**THE PROBLEM:** The expected output is the data below, restated word for word.

DATA: Begin

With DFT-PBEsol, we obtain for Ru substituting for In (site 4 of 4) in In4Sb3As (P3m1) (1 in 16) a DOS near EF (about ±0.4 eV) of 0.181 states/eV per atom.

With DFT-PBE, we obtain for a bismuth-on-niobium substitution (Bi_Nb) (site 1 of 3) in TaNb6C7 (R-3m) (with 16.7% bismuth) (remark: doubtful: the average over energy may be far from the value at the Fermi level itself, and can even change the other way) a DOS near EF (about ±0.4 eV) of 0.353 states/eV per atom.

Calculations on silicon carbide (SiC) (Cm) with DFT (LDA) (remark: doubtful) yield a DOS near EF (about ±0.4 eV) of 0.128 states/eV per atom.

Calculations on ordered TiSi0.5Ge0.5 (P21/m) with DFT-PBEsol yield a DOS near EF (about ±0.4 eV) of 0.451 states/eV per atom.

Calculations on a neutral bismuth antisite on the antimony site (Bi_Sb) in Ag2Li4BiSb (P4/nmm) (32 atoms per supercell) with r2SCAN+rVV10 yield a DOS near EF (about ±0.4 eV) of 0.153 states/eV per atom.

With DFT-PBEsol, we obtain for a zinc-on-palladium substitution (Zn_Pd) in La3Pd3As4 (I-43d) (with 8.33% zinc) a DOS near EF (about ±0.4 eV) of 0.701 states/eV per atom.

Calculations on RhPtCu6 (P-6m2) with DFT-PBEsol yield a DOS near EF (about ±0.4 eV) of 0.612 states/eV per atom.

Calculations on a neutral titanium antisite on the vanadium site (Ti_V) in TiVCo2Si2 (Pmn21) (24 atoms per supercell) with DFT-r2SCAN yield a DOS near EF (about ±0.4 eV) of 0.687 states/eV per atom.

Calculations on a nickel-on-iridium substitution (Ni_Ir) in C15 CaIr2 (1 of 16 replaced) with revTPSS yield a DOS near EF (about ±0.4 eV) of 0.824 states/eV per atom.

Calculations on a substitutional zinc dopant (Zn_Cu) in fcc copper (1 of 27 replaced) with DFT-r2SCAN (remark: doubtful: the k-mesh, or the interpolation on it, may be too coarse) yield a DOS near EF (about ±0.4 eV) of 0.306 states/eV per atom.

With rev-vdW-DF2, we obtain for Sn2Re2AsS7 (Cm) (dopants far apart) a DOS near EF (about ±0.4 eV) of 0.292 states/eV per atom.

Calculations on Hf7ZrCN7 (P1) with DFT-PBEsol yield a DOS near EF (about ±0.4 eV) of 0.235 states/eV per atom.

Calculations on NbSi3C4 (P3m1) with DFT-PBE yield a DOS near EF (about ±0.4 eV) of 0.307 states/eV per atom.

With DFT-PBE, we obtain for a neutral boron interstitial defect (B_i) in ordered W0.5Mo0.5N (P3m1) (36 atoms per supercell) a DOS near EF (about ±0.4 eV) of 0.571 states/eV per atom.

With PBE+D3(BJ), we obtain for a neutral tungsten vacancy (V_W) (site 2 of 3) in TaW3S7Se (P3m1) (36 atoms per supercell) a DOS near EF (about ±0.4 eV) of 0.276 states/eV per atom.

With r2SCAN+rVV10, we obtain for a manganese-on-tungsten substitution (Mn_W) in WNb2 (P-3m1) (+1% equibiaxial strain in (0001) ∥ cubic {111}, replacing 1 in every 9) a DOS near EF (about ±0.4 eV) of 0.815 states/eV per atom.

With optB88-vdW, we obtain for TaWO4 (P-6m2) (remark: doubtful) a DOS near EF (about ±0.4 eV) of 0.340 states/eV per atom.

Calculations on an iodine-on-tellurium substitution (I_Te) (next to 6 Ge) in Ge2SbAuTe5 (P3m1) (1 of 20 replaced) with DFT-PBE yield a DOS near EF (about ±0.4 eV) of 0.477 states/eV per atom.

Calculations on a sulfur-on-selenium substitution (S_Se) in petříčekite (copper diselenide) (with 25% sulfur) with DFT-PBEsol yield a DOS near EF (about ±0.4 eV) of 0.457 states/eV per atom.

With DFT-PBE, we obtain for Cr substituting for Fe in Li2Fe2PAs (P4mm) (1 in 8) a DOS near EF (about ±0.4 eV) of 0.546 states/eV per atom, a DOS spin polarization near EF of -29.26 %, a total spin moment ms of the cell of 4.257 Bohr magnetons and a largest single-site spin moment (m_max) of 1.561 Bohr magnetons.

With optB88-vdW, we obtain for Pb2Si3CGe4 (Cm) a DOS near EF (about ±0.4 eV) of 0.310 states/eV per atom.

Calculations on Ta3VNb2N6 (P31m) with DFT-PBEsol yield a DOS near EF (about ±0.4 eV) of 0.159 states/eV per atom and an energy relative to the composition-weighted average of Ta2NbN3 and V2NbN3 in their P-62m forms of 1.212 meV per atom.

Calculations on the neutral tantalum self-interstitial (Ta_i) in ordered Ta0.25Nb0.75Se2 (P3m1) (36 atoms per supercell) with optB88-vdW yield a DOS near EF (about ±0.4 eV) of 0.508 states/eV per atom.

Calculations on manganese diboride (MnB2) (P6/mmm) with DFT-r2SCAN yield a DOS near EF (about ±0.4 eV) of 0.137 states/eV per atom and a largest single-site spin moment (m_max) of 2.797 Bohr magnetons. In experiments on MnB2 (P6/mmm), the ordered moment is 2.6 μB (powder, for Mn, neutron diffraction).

DATA: End

**SOLUTION TO THIS EXERCISE:**
With DFT-PBEsol, we obtain for Ru substituting for In (site 4 of 4) in In4Sb3As (P3m1) (1 in 16) a DOS near EF (about ±0.4 eV) of 0.181 states/eV per atom.

With DFT-PBE, we obtain for a bismuth-on-niobium substitution (Bi_Nb) (site 1 of 3) in TaNb6C7 (R-3m) (with 16.7% bismuth) (remark: doubtful: the average over energy may be far from the value at the Fermi level itself, and can even change the other way) a DOS near EF (about ±0.4 eV) of 0.353 states/eV per atom.

Calculations on silicon carbide (SiC) (Cm) with DFT (LDA) (remark: doubtful) yield a DOS near EF (about ±0.4 eV) of 0.128 states/eV per atom.

Calculations on ordered TiSi0.5Ge0.5 (P21/m) with DFT-PBEsol yield a DOS near EF (about ±0.4 eV) of 0.451 states/eV per atom.

Calculations on a neutral bismuth antisite on the antimony site (Bi_Sb) in Ag2Li4BiSb (P4/nmm) (32 atoms per supercell) with r2SCAN+rVV10 yield a DOS near EF (about ±0.4 eV) of 0.153 states/eV per atom.

With DFT-PBEsol, we obtain for a zinc-on-palladium substitution (Zn_Pd) in La3Pd3As4 (I-43d) (with 8.33% zinc) a DOS near EF (about ±0.4 eV) of 0.701 states/eV per atom.

Calculations on RhPtCu6 (P-6m2) with DFT-PBEsol yield a DOS near EF (about ±0.4 eV) of 0.612 states/eV per atom.

Calculations on a neutral titanium antisite on the vanadium site (Ti_V) in TiVCo2Si2 (Pmn21) (24 atoms per supercell) with DFT-r2SCAN yield a DOS near EF (about ±0.4 eV) of 0.687 states/eV per atom.

Calculations on a nickel-on-iridium substitution (Ni_Ir) in C15 CaIr2 (1 of 16 replaced) with revTPSS yield a DOS near EF (about ±0.4 eV) of 0.824 states/eV per atom.

Calculations on a substitutional zinc dopant (Zn_Cu) in fcc copper (1 of 27 replaced) with DFT-r2SCAN (remark: doubtful: the k-mesh, or the interpolation on it, may be too coarse) yield a DOS near EF (about ±0.4 eV) of 0.306 states/eV per atom.

With rev-vdW-DF2, we obtain for Sn2Re2AsS7 (Cm) (dopants far apart) a DOS near EF (about ±0.4 eV) of 0.292 states/eV per atom.

Calculations on Hf7ZrCN7 (P1) with DFT-PBEsol yield a DOS near EF (about ±0.4 eV) of 0.235 states/eV per atom.

Calculations on NbSi3C4 (P3m1) with DFT-PBE yield a DOS near EF (about ±0.4 eV) of 0.307 states/eV per atom.

With DFT-PBE, we obtain for a neutral boron interstitial defect (B_i) in ordered W0.5Mo0.5N (P3m1) (36 atoms per supercell) a DOS near EF (about ±0.4 eV) of 0.571 states/eV per atom.

With PBE+D3(BJ), we obtain for a neutral tungsten vacancy (V_W) (site 2 of 3) in TaW3S7Se (P3m1) (36 atoms per supercell) a DOS near EF (about ±0.4 eV) of 0.276 states/eV per atom.

With r2SCAN+rVV10, we obtain for a manganese-on-tungsten substitution (Mn_W) in WNb2 (P-3m1) (+1% equibiaxial strain in (0001) ∥ cubic {111}, replacing 1 in every 9) a DOS near EF (about ±0.4 eV) of 0.815 states/eV per atom.

With optB88-vdW, we obtain for TaWO4 (P-6m2) (remark: doubtful) a DOS near EF (about ±0.4 eV) of 0.340 states/eV per atom.

Calculations on an iodine-on-tellurium substitution (I_Te) (next to 6 Ge) in Ge2SbAuTe5 (P3m1) (1 of 20 replaced) with DFT-PBE yield a DOS near EF (about ±0.4 eV) of 0.477 states/eV per atom.

Calculations on a sulfur-on-selenium substitution (S_Se) in petříčekite (copper diselenide) (with 25% sulfur) with DFT-PBEsol yield a DOS near EF (about ±0.4 eV) of 0.457 states/eV per atom.

With DFT-PBE, we obtain for Cr substituting for Fe in Li2Fe2PAs (P4mm) (1 in 8) a DOS near EF (about ±0.4 eV) of 0.546 states/eV per atom, a DOS spin polarization near EF of -29.26 %, a total spin moment ms of the cell of 4.257 Bohr magnetons and a largest single-site spin moment (m_max) of 1.561 Bohr magnetons.

With optB88-vdW, we obtain for Pb2Si3CGe4 (Cm) a DOS near EF (about ±0.4 eV) of 0.310 states/eV per atom.

Calculations on Ta3VNb2N6 (P31m) with DFT-PBEsol yield a DOS near EF (about ±0.4 eV) of 0.159 states/eV per atom and an energy relative to the composition-weighted average of Ta2NbN3 and V2NbN3 in their P-62m forms of 1.212 meV per atom.

Calculations on the neutral tantalum self-interstitial (Ta_i) in ordered Ta0.25Nb0.75Se2 (P3m1) (36 atoms per supercell) with optB88-vdW yield a DOS near EF (about ±0.4 eV) of 0.508 states/eV per atom.

Calculations on manganese diboride (MnB2) (P6/mmm) with DFT-r2SCAN yield a DOS near EF (about ±0.4 eV) of 0.137 states/eV per atom and a largest single-site spin moment (m_max) of 2.797 Bohr magnetons. In experiments on MnB2 (P6/mmm), the ordered moment is 2.6 μB (powder, for Mn, neutron diffraction).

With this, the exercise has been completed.